It's the stuff of button-down nightmares: sitting across the table from your never-takes-lunch boss, listening to him tell you how "difficult" it is for him to eliminate your position, with the company lawyer standing sentry nearby lest you flip out.
Sensing that the ax was coming after her company was taken over by Bain Capital (and her charming new boss was installed), she slowly started ferrying her belongings back home via a Trader Joe's bag. That preparation--and the getting canned itself--turned the termination into something much less terminal.
Here are three of her suggestions for making the most of getting the ax:
Getting fired is traumatic, Shouse admits, and when you "put pen to paper and see what comes up" you can rid yourself of your fire-y demons. With all that weight unloaded, you can move forward with focus.
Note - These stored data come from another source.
Simulation summary

CN/F/P-terminated 3C-SiC(111) (C face, θ = 1/3 each, ε = −1.5%)
functional: VASP (PBE)
grafting energy: 0.696 eV per site
ionisation potential: 9.05 eV
electron affinity: 7.81 eV

H/Ge(111) at +2.5% strain
functional: DFT-PBEsol
grafting energy: 0.000 eV per site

Computed values

formula; space group; theory; remark; direct absorption edge (α = 1 μm⁻¹) [eV]; computed absorption onset relative to the band gap [eV]; direct absorption edge (α = 10 μm⁻¹) [eV]; direct optical absorption coefficient α at λ = 589 nm [per μm]; photovoltaic efficiency limit of a 0.5 μm film from direct optical transitions [%]
monoclinic NaEr(SO4)2; P2_1/m, #11; r2SCAN shifted to the HSE06 gap; 4f levels left out; 7.93; 0.18; 8.09; 0.00; 0.0
tetragonal CsK2MnCl5; I4/mcm, #140; r2SCAN+U+rVV10 shifted to the HSE06 gap; -; 5.73; 0.08; 6.77; 0.00; 0.0
monoclinic Sr2Al2SiO7; P2_1, #4; r2SCAN shifted to the HSE06 gap; -; 6.32; 0.34; 7.53; 0.00; 0.0
monoclinic CsTl2ClF2; P2_1/m, #11; r2SCAN+rVV10 shifted to the HSE06 gap; -; 4.42; 0.37; 4.49; 0.00; 0.0
monoclinic cesium neodymium tetraphosphate; P2_1, #4; r2SCAN shifted to the HSE06 gap; 4f levels left out; 7.81; 0.64; 7.97; 0.00; 0.0
tetragonal NdSmO2Cl2; P4mm, #99; r2SCAN shifted to the HSE06 gap; 4f levels left out; 6.72; 0.60; 6.96; 0.00; 0.0
tetragonal Cs2SrCrCl6; I4/mmm, #139; r2SCAN+U+rVV10 shifted to the HSE06 gap; -; 3.25; 0.18; 6.35; 0.00; 1.1
orthorhombic sodium monouranate; Pbam, #55; r2SCAN shifted to the HSE06 gap; -; 3.97; 0.13; 4.78; 0.00; 0.0
trigonal PbNiMo2O8; P-3m1, #164; r2SCAN+U shifted to the HSE06 gap; -; 4.52; 0.05; 4.74; 0.00; 0.0
monoclinic Ba2(CN2)ICl; Cm, #8; r2SCAN+rVV10 shifted to the HSE06 gap; -; 5.38; 0.30; 5.46; 0.00; 0.0
rhombohedral barium zinc oxide; R-3m, #166; r2SCAN shifted to the HSE06 gap; -; 4.59; 0.71; 4.94; 0.00; 0.0
rhombohedral NaLaIn2Cl6; R3, #146; r2SCAN+rVV10 shifted to the HSE06 gap; -; 4.40; 0.02; 4.45; 0.00; 0.0
triclinic Cs3Pb2P7O21; P-1, #2; r2SCAN shifted to the HSE06 gap+SOC; -; 5.68; 0.01; 5.75; 0.00; 0.0
tetragonal Cs2SnBr5F; I4mm, #107; r2SCAN+rVV10 shifted to the HSE06 gap; -; 3.19; 0.38; 3.97; 0.00; 3.0
monoclinic Rb3NdTm2O6; C2/m, #12; r2SCAN shifted to the HSE06 gap; 4f levels left out; 5.14; 0.15; 5.41; 0.00; 0.0
orthorhombic Ta(O2)F5; Imm2, #44; r2SCAN+rVV10 shifted to the HSE06 gap; -; 4.86; 0.00; 8.29; 0.00; 0.0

DFT-r2SCAN run on hexagonal Be4HfO7Pb [P63mc] finished: magnetization M = 0.00 μB per atom
DFT-r2SCAN run on trigonal Li3Mo4N16Si4Ti3 [P-3m1], (0001) face finished: surface energy = 0.04 J/m²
formula	space group	system	theory	result	measured
GaSiO3	P-31m	(2-1-12) slab	DFT-r2SCAN	surface formation energy 1.3 J/m^2	-
Rb6MgBr8	Fm-3m	-	DFT-r2SCAN	B0 14 GPa	-
SiPN3	Pmn21	-	r2SCAN+rVV10	shear modulus μ 116 GPa; Young's modulus (Y) 276 GPa	-
Sr5Ta4O15	P-3m1	-	G₀W₀@r2SCAN	minimum direct band gap Eg (G0W0 on r2SCAN) 5.29 eV; energy of the minimum direct gap above Eg in r²SCAN-based G₀W₀ 0.05 eV	band gap 4.51 eV (powder, optical absorption)
Mn3Fe3Ga2	P-4m2	-	DFT-r2SCAN	shear modulus μ 42 GPa; Young's modulus (Y) 113 GPa	-
MnFePd6	P4/mmm	-	DFT-r2SCAN	mass density 10.66 g cm⁻³; formation energy ΔEcp relative to the most competing phases 0 meV atom⁻¹; cohesive energy 4.33 eV atom⁻¹; DOS at EF 0.65 per eV per atom	-
La4TaN5	I4	-	DFT-r2SCAN	average volume per atom 17 Å³ per atom	-
CaBe2Ge2-type SrPd2Sb2	-	(112) slab	DFT-r2SCAN	surface formation energy 0.7 J/m^2	-
Ca2Al3Si	R-3m	(20-25) slab	DFT-r2SCAN	surface formation energy 1.0 J/m^2	-
Fe3B2	P4/mbm	spin-paired calculation	DFT-r2SCAN	mass density 7.73 g cm⁻³; cohesive energy 5.12 eV atom⁻¹; DOS at EF 1.268 per eV per atom	-
BaO3	Aea2	-	DFT-r2SCAN	mass density 4.59 g cm⁻³; formation energy ΔEcp relative to the most competing phases 103 meV atom⁻¹; cohesive energy 4.11 eV atom⁻¹	-
Sr3RuO6	R-3	-	DFT-r2SCAN	B0 98 GPa	-
CuTaF6	P42/mcm	-	DFT-HSE06	computed minimum direct band gap 2.99 eV	-
Ca2ZnO3	Cmc21	-	DFT-r2SCAN	total magnetic moment per atom 0.0 μB/atom	-
Zr5Rh	Cmcm	(010) slab	DFT-r2SCAN	work function 3.5 eV	-
AgAsO3	R-3	-	DFT-HSE06	computed minimum direct band gap 2.21 eV	-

{"formula": "AuAgF6", "sg": "P312", "xc": "PBEsol", "mean atomic volume [A^3/atom]": 14.5}
{"formula": "CuAl2-type AgIn2", "case": "under uniaxial strain of +1.5% in the [001] direction", "xc": "PBEsol", "DOS within ~0.2 eV of EF [states/eV per atom]": 0.382}
{"formula": "W5As4", "sg": "I4/m", "xc": "PET-OMAD-S (machine-learned potential)", "remark": "without LO-TO splitting", "maximum zone-center phonon frequency (no LO-TO splitting) [cm^-1]": 305}
{"formula": "MgTaRu2", "sg": "P4/mmm", "xc": "SevenNet-0 (machine-learned potential)", "E_f [eV/atom]": -0.47}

First-principles data

| crystal | system | method | remark | result |
|---|---|---|---|---|
| SiH2(NHtBu)2 adsorbed on fluorinated β-Ga2O3(010), with 2.9 terminal F and 8.7 bridging F per nm² | not dissociated, surface concentration 0.49E14 cm-2 | r²SCAN+rVV10 | not checked against measurements; the surface is metastable, as it has a lower form; at best metastable, as a reacted form is lower in r2SCAN+rVV10; a bond of the surface opens | adsorbate binding energy Eb (more negative = stronger binding) -2.43 eV |
| Cu(dmap)2 adsorbed on Al-terminated θ-CuAl2(001) precovered with 3.8 CH3 per nm² | 1.83 nm² cell, dmap: 1-dimethylamino-2-propoxide | RPBE//rev-vdW-DF2 | the same calculation in rev-vdW-DF2 missed its lab check on clean surfaces; the surface itself rearranges; the layer rearranges into a higher form than its reference, and a lower one may exist; the search may have missed a lower arrangement of the layer | adsorption energy ΔE_ads (exothermic negative) -1.49 eV |
| adsorption structure of Mo(CO)₆ on unterminated cubic TaN(100), distorted | not dissociated, surface concentration 0.65E14 cm-2 | RPA@PBEsol//r²SCAN+rVV10 | not checked against measurements; the program warned about an electronic state; the thin slab distorts; the surface is metastable, as it has a lower form | adsorbate binding energy Eb (more negative = stronger binding) -2.33 eV |
| Al2Me6 adsorbed on hydroxylated α-Al2O3(0001), with 15.3 bridging OH per nm² | not dissociated, surface concentration 0.73E14 cm-2 | RPBE-D3//r²SCAN+rVV10 | not checked against measurements; partly dissociated, with a bond stretched by over 18% | adsorbate binding energy Eb (more negative = stronger binding) -1.35 eV |
| InI₃ on α-cristobalite SiO₂(101) with 4.9 single silanols per nm² | not dissociated, surface concentration 0.61E14 cm-2 | RPBE-D3//r²SCAN+rVV10 | the same calculation in r2SCAN+rVV10 missed its lab check; counts from the monomer, though the vapour can be largely dimers | adsorbate binding energy Eb (more negative = stronger binding) -0.92 eV |
| ZrCl₄ on unpassivated, bare Ir(111) | not dissociated, surface concentration 0.98E14 cm-2 | rev-vdW-DF2 | the same calculation in r2SCAN+rVV10 missed its lab check | adsorbate binding energy Eb (more negative = stronger binding) -1.96 eV |
| PF₃ adsorbed on the Si-precovered (13.0 nm⁻²), Ni/Si-terminated (111) surface of NiSi | simulation cell of 1.54 nm² in the surface plane | RPBE//rev-vdW-DF2 | the same calculation in rev-vdW-DF2 missed its lab check on clean surfaces; the search may have missed a lower arrangement of the layer | adsorption energy ΔE_ads (exothermic negative) 0.26 eV |
| SF₆ adsorbed on a β-Si₃N₄(0001) surface terminated with 6.0 NH₂ nm⁻² and 6.0 NH nm⁻² | not dissociated, surface concentration 0.67E14 cm-2 | rev-vdW-DF2//r²SCAN+rVV10 | not checked against measurements | adsorbate binding energy Eb (more negative = stronger binding) -0.19 eV |
| NH3 adsorbed on GaN(0001), with three F for every four top Ga atoms | coverage 0.95 per nm², intact | ωB97M-V//r²SCAN+rVV10 | not checked against measurements; the slab has an unscreened polarization field; a bond of the surface opens | adsorbate binding energy Eb (more negative = stronger binding) -2.50 eV |
| adsorbed SiCl₃CH₃ on Si-terminated TaSi₂(101̄2) | - | rev-vdW-DF2 | this method missed its lab check | adsorption energy ΔE_ads (exothermic negative) -0.43 eV; reaction energy of formation from gaseous CH₄, SiH₄, HCl and H₂ -2.81 eV |
| HCOOH on unpassivated, bare Mo(110) | not dissociated, surface concentration 0.89E14 cm-2 | r²SCAN+rVV10 | this method missed its lab check | adsorbate binding energy Eb (more negative = stronger binding) -1.93 eV |
| SiH₃CH₃ adsorbed on the W (110) facet | - | rev-vdW-DF2 | this method missed its lab check | adsorption energy ΔE_ads (exothermic negative) -2.84 eV; formation energy relative to CH₄(g), SiH₄(g) and H₂(g) -2.59 eV |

Call it a "blue sky" moment: Make a list of everywhere you'd want to work. Regardless of pre-requisites, catalog the gigs that would "make your heart sing." Her list ranged from "anything nonprofit" to "truck driver," which, it seems, gives you a strange sort of permission to cast the widest and weirdest of nets.
Shouse says that after spending too long in "corporate dungeons" toiling under "invalidating supervisors," we should undertake a new mission: "to burrow your way back into your own head and spirit."
Echoing Clay Christensen's call to measure your life, Shouse recommends a bout of career-focused self-inquiry: "Who am I? What do I want to do? Initially, these questions bounced off the walls, but after creating and following my plan, I got clarity."